The quantum theory of the three-energy-level two-mode laser in which all the levels are being pumped is investigated and the master equation of the laser operation is obtained. It contains two variables, $n_1$, the photon number of the first mode, and $n_2$, the photon number of the second mode. There appear four terms in the master equation which represent two-photon processes between the two modes, the absorption of a photon from one mode, and emission of a photon to the other. They are absent in the single-mode case and in the two-mode case with pumping only to the upper level. The master equation can be represented by a diagram of probability in two dimensions which can be extended to infinity, and each arrow of it represents a term on the right-hand side of the master equation. By summing each variable ($n_1$ or $n_2$) of the master equation, two equations can be obtained. Each equation contains only one variable, and can be expressed by a diagram of probability flow in one dimension.
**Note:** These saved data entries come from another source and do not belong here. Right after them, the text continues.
{"formula": "KSn", "sg": "No. 63", "xc": "GGA-PBE", "volume [Å³/atom]": 42.2, "expt.": "KSn (I41/acd): volume 37.93 Å³/atom (295 K, diffraction)"}
{"formula": "Zr2MoC", "sg": "No. 194", "xc": "r²SCAN", "volume [Å³/atom]": 16.4}
{"formula": "AgCuSn3", "sg": "P3m1", "xc": "SevenNet-l3i5 (machine-learned potential)", "volume [Å³/atom]": 23.4}
{"formula": "sphalerite-type cadmium telluride", "xc": "PET-OMAD-S (machine-learned potential)", "volume [Å³/atom]": 34.3, "expt.": "volume 34.01 Å³/atom (diffraction)"}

Simulation summary

[PBEsol] ordered Hg₀.₂₅Mg₀.₁₂₅Cd₀.₆₂₅Te (Pm, no. 6) (remark: doubtful: the gap is so narrow that the bands may be inverted): reciprocal of the direction-averaged inverse hole effective mass = 0.072 m_e
[TASK] Cs₂PoAt₆ (Fm3̄m, no. 225) (remark: doubtful): reciprocal of the direction-averaged inverse hole effective mass = 0.882 m_e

Q: What does MACE-MPA-0 (machine-learned potential) give for Pt2ZnAg in P4/mmm (-2% biaxial strain in the (001) plane) (remark: without LO-TO splitting)?
A: The highest-frequency Γ mode without LO–TO splitting is 181 cm^-1.

Q: What does DFT (PBE) give for GeSi in No. 51 (remark: without LO-TO splitting)?
A: The highest-frequency Γ mode without LO–TO splitting is 465 cm^-1.
When Si0.5Ge0.5 (diamond-type random alloy, Fd-3m) is measured, the highest zone-centre phonon is 490 cm⁻¹ (film, 300 K, Raman scattering).

Task: estimate the DFT (PBE) result for a nanosheet of Se₄TiZr (remark: without LO-TO splitting).
Answer: highest-frequency Γ mode without LO–TO splitting 274 cm^-1

Task: estimate the vdW-DF-cx result for AgBiO2 in R-3m (remark: without LO-TO splitting).
Answer: highest-frequency Γ mode without LO–TO splitting 541 cm^-1

Task: estimate the PET-MAD-S 1.6 (machine-learned potential) result for AgLuO₁₂Ta₄ in No. 2 (remark: without LO-TO splitting).
Answer: highest-frequency Γ mode without LO–TO splitting 851 cm^-1

Q: What does PET-MAD-S 1.6 (machine-learned potential) give for L12 LaSn₃ in No. 221 (+2.25% uniaxial strain along [001]) (remark: without LO-TO splitting)?
A: The highest-frequency Γ mode without LO–TO splitting is 127 cm^-1.

Task: estimate the PET-MAD-S 1.6 (machine-learned potential) result for BGaNSb in No. 31 (remark: without LO-TO splitting).
Answer: highest-frequency Γ mode without LO–TO splitting 887 cm^-1

Task: estimate the MACE-MPA-0 (machine-learned potential) result for Ho₂O₂S in No. 164 (remark: without LO-TO splitting).
Answer: highest-frequency Γ mode without LO–TO splitting 438 cm^-1

Task: estimate the Tersoff (force field) result for hexagonal-diamond Ge in P63/mmc (+3.6% biaxial strain in the (0001) plane) (remark: without LO-TO splitting).
Answer: highest-frequency Γ mode without LO–TO splitting 317 cm^-1
Experiment gives unstrained Ge (4-layer polytype, P63/mmc) a highest zone-centre phonon of 299 cm⁻¹ (powder, Raman).

Task: estimate the DFT (PBE) result for Al₃AsSb₂ in No. 44 (remark: without LO-TO splitting).
Answer: highest-frequency Γ mode without LO–TO splitting 332 cm^-1

Q: What does GFN1-xTB (tight binding) give for NbS₄W in No. 187 (+0.5% biaxial strain in the (0001) plane) (remark: without LO-TO splitting)?
A: The highest-frequency Γ mode without LO–TO splitting is 431 cm^-1.

Task: estimate the SevenNet-l3i5 (machine-learned potential) result for rock-salt InSb (+1.5% biaxial strain in the (001) plane) (remark: without LO-TO splitting).
Answer: highest-frequency Γ mode without LO–TO splitting 61 cm^-1
In the lab, unstrained InSb (zinc blende, F-43m) shows a highest zone-centre phonon of 180 cm⁻¹ (Raman spectroscopy).

Task: estimate the MEAM (force field) result for Fe7Co6Ni in P2/m (remark: without LO-TO splitting).
Answer: highest-frequency Γ mode without LO–TO splitting 300 cm^-1

Task: estimate the non-SCC DFTB (tight binding) result for β-quartz O₂Si (remark: without LO-TO splitting).
Answer: highest-frequency Γ mode without LO–TO splitting 1211 cm^-1
Experimentally, O2Si (P42/mnm) has a highest zone-centre phonon of 966.2 cm⁻¹ (Raman).

Task: estimate the DFT (PBE) result for BaSrTi2O6 in Amm2 (remark: without LO-TO splitting).
Answer: highest-frequency Γ mode without LO–TO splitting 686 cm^-1

Q: What does PET-OMAD-S (machine-learned potential) give for Sr2MgWS6 in I4/m (remark: without LO-TO splitting)?
A: The highest-frequency Γ mode without LO–TO splitting is 426 cm^-1.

By considering the correspondence between macroscopic equilibrium and microscopic detailed balance the equations of motion in the steady state are obtained. By introducing a parameter $H$, the equation of motion is simplified and a formal solution can be deduced which is dependent on $H$. It appears that the parameter $H$ cannot be fully determined, but some properties of it can be deduced which prove that the introduction of $H$ is reasonable. The operation characteristics of the laser under different conditions are discussed on the basis of the formal solution: among them are the threshold condition, the condition for one-mode operation, and the change of the photon-statistical distribution. We especially discuss the laser output power curves under two-mode operation above threshold. The curve of one mode, which oscillates first, shows a bending-down phenomenon as the excitation increases when the other mode goes beyond its threshold as demonstrated experimentally by Otsuka. This phenomenon is explained qualitatively and is attributed to the two-photon processes between the two modes.